WASHINGTON (AP) — 9:50 a.m.
President Donald Trump says the armed officer who didn't stop the gunman who carried out last week's Florida massacre was either a "coward" or "didn't react properly under pressure."
Trump was departing the White House for the Conservative Political Action Conference when he said: "When it came time to get in there and do something" Florida deputy Scot Peterson "didn't have the courage or something happened."
Trump added, "he certainly did a poor job, there's no question about that."
Officials announced Thursday that Peterson never went inside to engage the gunman at Marjory Stoneman Douglas High School while the shooting that killed 17 was underway.
Trump is calling the episode "a real shot to the police department" and says this "could have been prevented."
President Donald Trump says the National Rifle Association "wants to do the right thing" in response to last week's Florida school shooting.
Trump is calling for raising the minimum age for purchasing semi-automatic rifles in the wake of the mass killing — a move opposed by the NRA. But Trump says he's been speaking with the group, "and they do want to do the right thing."
Speaking before Marine One departs the White House for his speech at the Conservative Political Action Conference, Trump said again that some teachers and employees should be armed and trained to respond to school shootings.

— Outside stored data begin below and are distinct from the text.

O 1.602 10.865 9.956
O 5.157 6.939 10.133
O 2.868 15.71 10.133
O 3.806 1.617 10.169
O 4.219 10.387 10.169
Na 2.942 6.305 10.568
Na 5.083 15.076 10.568
Ru 2.656 0.104 15.544
Ru 0.019 8.875 15.544
Na 2.482 3.135 16.012
Na 0.193 11.906 16.012
O 1.623 8.07 16.255
O 1.052 16.841 16.255
O 0.166 2.845 16.376
O 2.509 11.616 16.376
O 4.34 7.459 16.483
O 3.685 16.23 16.483
Ru 2.708 6.545 16.716
Ru 5.317 15.316 16.716
O 3.638 4.782 17.035
O 1.026 5.453 16.968
O 4.387 13.552 17.035
O 1.649 14.224 16.968
O 2.783 1.11 17.073
O 5.243 9.881 17.073
Na 5.072 0.784 17.325
Na 2.953 9.555 17.325
Ru 5.267 4.185 17.666
Ru 2.758 12.956 17.666
Na 0.333 7.62 18.315
Na 2.342 16.391 18.315
O 2.654 7.052 18.448
O 0.021 15.823 18.448
O 5.243 3.66 19.26
O 2.783 12.431 19.26

A (130) slab (20 Na, 60 O and 20 Ru atoms), relaxed in r2SCAN:
100
Lattice="5.2822 0 0 0 17.7259 0 0 0 26.3662" pbc="T T F"
O 4.777 16.144 6.939
O 2.691 6.953 7.099
Na 0.054 2.878 7.384
O 3.142 2.534 7.627
O 1.441 0.535 8.018
Ru 2.557 8.203 8.238
O 3.717 9.641 8.246
Ru 0.03 17.152 8.194
Na 2.621 4.77 8.458
Na 5.11 13.99 8.475
O 0.922 8.928 8.58
O 2.164 13.692 8.566
O 4.872 4.888 8.698
O 4.021 0.287 9.196
Ru 2.627 1.745 9.172
Ru 5.146 10.469 9.29
O 1.086 2.868 9.361
O 4.192 12.058 9.392
O 0.468 15.995 9.612
Na 0.018 6.999 9.719
O 1.506 11.326 9.794
O 3.168 7.596 9.886
Na 2.638 16.323 9.953
Ru 2.531 12.963 10.141
O 3.747 2.865 10.253
Ru 5.243 4.118 10.319
O 1.565 5.315 10.455
O 3.698 14.449 10.624
O 2.118 0.782 10.879
O 4.729 9.811 10.941
Na 2.52 9.605 10.987
O 1.045 13.778 11.05
Na 5.154 1.121 11.1
O 4.157 5.409 11.286
Ru 5.204 15.347 11.436
Ru 2.601 6.505 11.536
O 1.043 7.688 11.64
O 4.147 16.877 11.816
Na 5.276 11.965 11.932
O 3.018 12.145 12.025
O 0.368 3.262 12.08
Na 2.636 3.482 12.162
O 1.48 16.21 12.186
O 3.699 7.767 12.482
Ru 2.564 0.058 12.589
Ru 5.243 8.875 12.708
O 1.434 10.09 12.825
O 3.679 1.608 12.97
Na 2.509 14.361 13.022
O 2.105 5.662 13.172
O 4.746 14.599 13.197
Na 5.15 5.9 13.348
O 1.038 0.927 13.4
O 4.075 10.171 13.545
Ru 2.603 11.387 13.661
Ru 5.205 2.477 13.781
O 1.058 12.494 13.887
O 4.121 4.051 14.184
Na 5.278 16.779 14.207
O 0.376 8.117 14.344
O 3.01 16.998 14.29
Na 2.634 8.295 14.438
O 1.506 3.384 14.553
O 3.684 12.574 14.729
Ru 5.241 13.756 14.834
Ru 2.563 4.913 14.934
O 1.517 14.852 15.084
Na 2.513 1.413 15.27
O 3.686 6.483 15.32
O 2.088 10.45 15.429
Na 5.161 10.655 15.383
O 4.759 1.753 15.492
O 1.057 5.812 15.746
O 4.206 14.946 15.916
Ru 2.602 16.143 16.051
O 1.106 17.396 16.117
Ru 5.172 7.297 16.228
Na 5.279 3.937 16.416
O 0.527 12.665 16.483
O 4.147 8.935 16.576
Na 2.66 13.263 16.651
O 3.11 4.264 16.756
O 1.551 8.203 16.977
O 3.728 17.392 17.01
Ru 2.505 9.792 17.079
Ru 5.268 0.789 17.198
O 1.38 2.247 17.174
O 2.231 15.373 17.672
O 4.805 6.568 17.803
O 3.563 11.333 17.79
Na 2.469 6.271 17.893
Na 5.262 15.492 17.913
O 1.076 10.62 18.124
Ru 5.199 12.058 18.132
Ru 2.671 3.108 18.175
O 4.081 1.999 18.353
O 0.501 0.001 18.743
Na 2.695 17.382 18.986
O 0.05 13.308 19.27
O 2.138 4.121 19.428

A (101) slab (12 Na, 36 O and 12 Ru atoms), relaxed in r2SCAN with the first 20 atoms held:
60
Lattice="7.5183 0 0 0 7.523 0 0 0 24.7789" pbc="T T F"
O 6.017 1.881 11.169
O 0.123 4.081 11.198
O 0.123 7.203 11.198
O 2.361 5.642 11.27
Ru 2 0 11.534
Ru 5.759 0 11.534
Ru 2 3.761 11.534
Ru 5.759 3.761 11.534
O 1.638 1.881 11.797
O 3.876 0.32 11.869
O 3.876 3.442 11.869
O 5.5 5.642 11.898
Na 0.019 5.642 13.216
Na 3.705 5.642 13.29
O 6.118 0.32 13.406
O 6.118 3.442 13.406
O 1.688 4.081 13.421
O 1.688 7.203 13.421
Na 4.102 1.881 13.536
Na 0.269 1.881 13.61
O 2.126 1.88 7.293
O 3.826 4.009 7.353
O 5.987 5.642 7.4
O 3.826 7.275 7.353
Ru 1.994 0.046 7.796
Ru 1.994 3.715 7.796
Ru 5.679 3.79 7.814
Ru 5.679 7.495 7.814
O 0.067 0.212 7.899
O 5.466 1.881 7.855
O 0.067 3.549 7.899
O 1.758 5.642 7.917
Na 3.676 5.642 9.42
Na 7.496 5.642 9.467
O 2.348 0.377 9.586
O 2.348 3.384 9.586
O 5.35 4.12 9.611
O 5.35 7.164 9.61
Na 0.26 1.88 9.684
Na 4.054 1.88 9.817
O 2.281 1.881 14.912
O 3.932 4.076 14.95
O 3.932 7.209 14.95
O 6.171 5.642 15.04
Ru 2.078 0.01 15.392
Ru 2.078 3.751 15.392
Ru 5.793 3.774 15.399
Ru 5.793 7.51 15.399
O 5.454 1.881 15.56
O 0.17 0.295 15.685
O 0.17 3.467 15.685
O 1.818 5.642 15.739
Na 7.428 5.642 17.043
Na 3.808 5.642 17.092
O 2.404 0.313 17.156
O 2.405 3.448 17.156
O 5.532 4.044 17.176
O 5.532 7.24 17.176
Na 0.585 1.881 17.262
Na 4.087 1.881 17.346

Ga -7.973 4.603 7.792
Ga -4.784 4.603 7.792
Ga -1.595 4.603 7.792
Ga 1.595 4.603 7.792
Ga 4.784 4.603 7.792
Ga 7.973 4.603 7.792
Ga -3.189 7.365 7.792
Ga 0 7.365 7.792
Ga 3.189 7.365 7.792
N 0 0 8.432
N -4.784 2.762 8.432
N -1.595 2.762 8.432
N 1.595 2.762 8.432
N 4.784 2.762 8.432
N -6.378 5.524 8.432
N -3.189 5.524 8.432
N 0 5.524 8.432
N 3.189 5.524 8.432
N 6.378 5.524 8.432
N -1.595 8.286 8.432
N 1.595 8.286 8.432
Ga 0 0 10.389
Ga -4.784 2.762 10.389
Ga -1.595 2.762 10.389
Ga 1.595 2.762 10.389
Ga 4.784 2.762 10.389
Ga -6.378 5.524 10.389
Ga -3.189 5.524 10.389
Ga 0 5.524 10.389
Ga 3.189 5.524 10.389
Ga 6.378 5.524 10.389
Ga -1.595 8.286 10.389
Ga 1.595 8.286 10.389
N -3.189 1.841 11.029
N 0 1.841 11.029
N 3.189 1.841 11.029
N -7.973 4.603 11.029
N -4.784 4.603 11.029
N -1.595 4.603 11.029
N 1.595 4.603 11.029
N 4.784 4.603 11.029
N 7.973 4.603 11.029
N -3.189 7.365 11.029
N 0 7.365 11.029
N 3.189 7.365 11.029
H -3.189 1.841 12.049
H 0 1.841 12.049
H 3.189 1.841 12.049
H -7.973 4.603 12.049
H -1.595 4.603 12.049
H 4.784 4.603 12.049
H -3.189 7.365 12.049
H 0 7.365 12.049
H 3.189 7.365 12.049
H -3.189 1.841 16.009
H 0 1.841 16.009
H 3.189 1.841 16.009
H -7.973 4.603 16.009
H -1.595 4.603 16.009
H 4.784 4.603 16.009
H -3.189 7.365 16.009
H 0 7.365 16.009
H 3.189 7.365 16.009
N -3.189 1.841 17.029
N 0 1.841 17.029
N 3.189 1.841 17.029
N -7.973 4.603 17.029
N -4.784 4.603 17.029
N -1.595 4.603 17.029
N 1.595 4.603 17.029
N 4.784 4.603 17.029
N 7.973 4.603 17.029
N -3.189 7.365 17.029
N 0 7.365 17.029
N 3.189 7.365 17.029
Ga 0 0 17.669
Ga -4.784 2.762 17.669
Ga -1.595 2.762 17.669
Ga 1.595 2.762 17.669
Ga 4.784 2.762 17.669
Ga -6.378 5.524 17.669
Ga -3.189 5.524 17.669
Ga 0 5.524 17.669
Ga 3.189 5.524 17.669
Ga 6.378 5.524 17.669
Ga -1.595 8.286 17.669
Ga 1.595 8.286 17.669
N 0 0 19.626
N -4.784 2.762 19.626
N -1.595 2.762 19.626
N 1.595 2.762 19.626
N 4.784 2.762 19.626
N -6.378 5.524 19.626
N -3.189 5.524 19.626
N 0 5.524 19.626
N 3.189 5.524 19.626
N 6.378 5.524 19.626
N -1.595 8.286 19.626
Relaxed point defects in YNb2O5N (P1)

Each is one defect in a periodic cell, named by the atoms that it adds and removes. Nearby atoms may have rearranged, and its site needn't be the most stable one. Unless it was free, the lattice is the bulk crystal's, which may come from another functional.

One interstitial Y atom (N16Nb32O80Y17, charge +3), loosely relaxed in r2SCAN:
145
Lattice="-0.1206 -11.3003 0.0096 10.4336 -5.6861 0.0119 0.0152 0.0048 14.8895" pbc="T T T"
Y 5.099 -11.388 0.013
Y 7.651 -8.731 0.02
Y 10.404 -5.763 0.013
Y 10.339 -11.409 0.058
Y 5.227 -5.712 0.085
Y 2.468 -3.048 0.093
O 9.383 -15.239 1.217
O 1.54 -10.495 1.207
O 6.784 -10.509 1.213
O 4.164 -9.559 1.182
O 9.409 -9.582 1.209
O 1.605 -4.85 1.235
O 6.133 -13.185 1.279
O 3.553 -12.486 1.274
O 8.796 -12.534 1.252
O 0.953 -7.528 1.287
O 6.198 -7.53 1.311
O 8.863 -6.854 1.275
O 3.642 -6.82 1.287
O 6.892 -4.833 1.256
O 4.248 -3.919 1.273
O 0.988 -1.857 1.314
Nb 4.727 -8.299 2.418
Nb 9.963 -8.304 2.435
Nb 9.942 -13.974 2.452
Nb 4.705 -13.919 2.46
Nb 7.409 -11.775 2.491
Nb 2.16 -11.731 2.524
Nb 2.244 -6.1 2.528
Nb 7.499 -6.105 2.546
N 8.306 -13.505 3.534
O 5.681 -12.113 3.535
N 3.101 -7.861 3.52
N 8.35 -7.855 3.546
O 0.477 -6.452 3.516
N 3.164 -2.186 3.512
O 5.739 -6.458 3.553
O 0.555 -0.794 3.569
O 0.534 -3.642 3.723
N 3.101 -10.674 3.784
N 8.286 -10.673 3.777
O 0.489 -9.284 3.78
O 5.7 -9.281 3.793
N 8.392 -5.034 3.831
O 5.778 -3.63 3.811
N 3.103 -5.046 3.866
Nb 7.432 -14.575 4.849
Nb 2.233 -8.944 4.827
Nb 7.425 -8.922 4.829
Nb 2.237 -3.232 4.785
Nb 4.709 -11.121 4.922
Nb 9.891 -11.132 4.853
Nb 4.788 -5.451 4.911
Nb 10.01 -5.486 4.958
O 6.167 -10.366 6.035
O 0.945 -10.339 6.034
O 1.589 -7.615 6.035
O 6.222 -4.679 6.047
O 0.868 -4.604 5.983
O 8.828 -15.277 6.087
O 6.774 -13.286 6.085
O 4.125 -12.4 6.123
O 9.409 -12.385 6.121
O 3.615 -9.686 6.067
O 8.771 -9.701 6.072
O 6.817 -7.641 6.098
O 3.618 -3.978 6.075
O 1.548 -2.015 6.063
O 4.198 -6.683 6.173
O 9.4 -6.714 6.19
Y 2.335 -5.706 7.05
Y 2.302 -11.679 7.343
Y 7.648 -11.561 7.345
Y 5.175 -8.566 7.304
Y -0.006 -8.51 7.33
Y 5.226 -2.86 7.287
Y 10.277 -8.568 7.363
Y 7.598 -5.91 7.411
O 3.458 -2.196 8.525

Al 9.995 -1.565 7.144
Al 6.994 2.277 7.144
Al 12.995 2.277 7.144
Al 2.011 -0.076 8.304
Al 8.013 -0.076 8.304
Al 5.012 3.766 8.304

"Gun free is an invitation for these crazy people to just come in and shoot," Trump says. "You have to have a certain degree of offensive power within the school."
President Donald Trump is planning to address gun violence in schools, border security and the debate over the national anthem in his speech later today at the Conservative Political Action Committee.
The president plans to tell the conservative activists that "we all PROUDLY STAND" for the National Anthem, referencing his role in the debate over whether the NFL should let players kneel during the national anthem.
Trump will point to the need for "commonsense measures" on school safety and guns that will "protect the rights of law-abiding Americans while helping to keep guns out of the hands of those who pose a danger to themselves and to others."
He's also expected to call upon Congress to build his long-promised wall along the U.S. and Mexican border "to stop dangerous drugs and criminals."
President Donald Trump says the nation should keep assault rifles out of the hands of anyone under 21. That position defies his loyal supporters in the National Rifle Association at a time of heated debate over gun violence.
He also is pushing hard for arming security guards and many teachers in U.S. schools.
Trump says that he's spoken with many members of Congress and NRA officials and insists they would go along with his plans in the wake of last week's school shooting in Parkland, Florida, that left 17 people dead.
But there were no words of support from the NRA for his minimum-age proposal — and outright opposition from organizations of teachers and school security guards for the idea of arming schools to deal with intruders.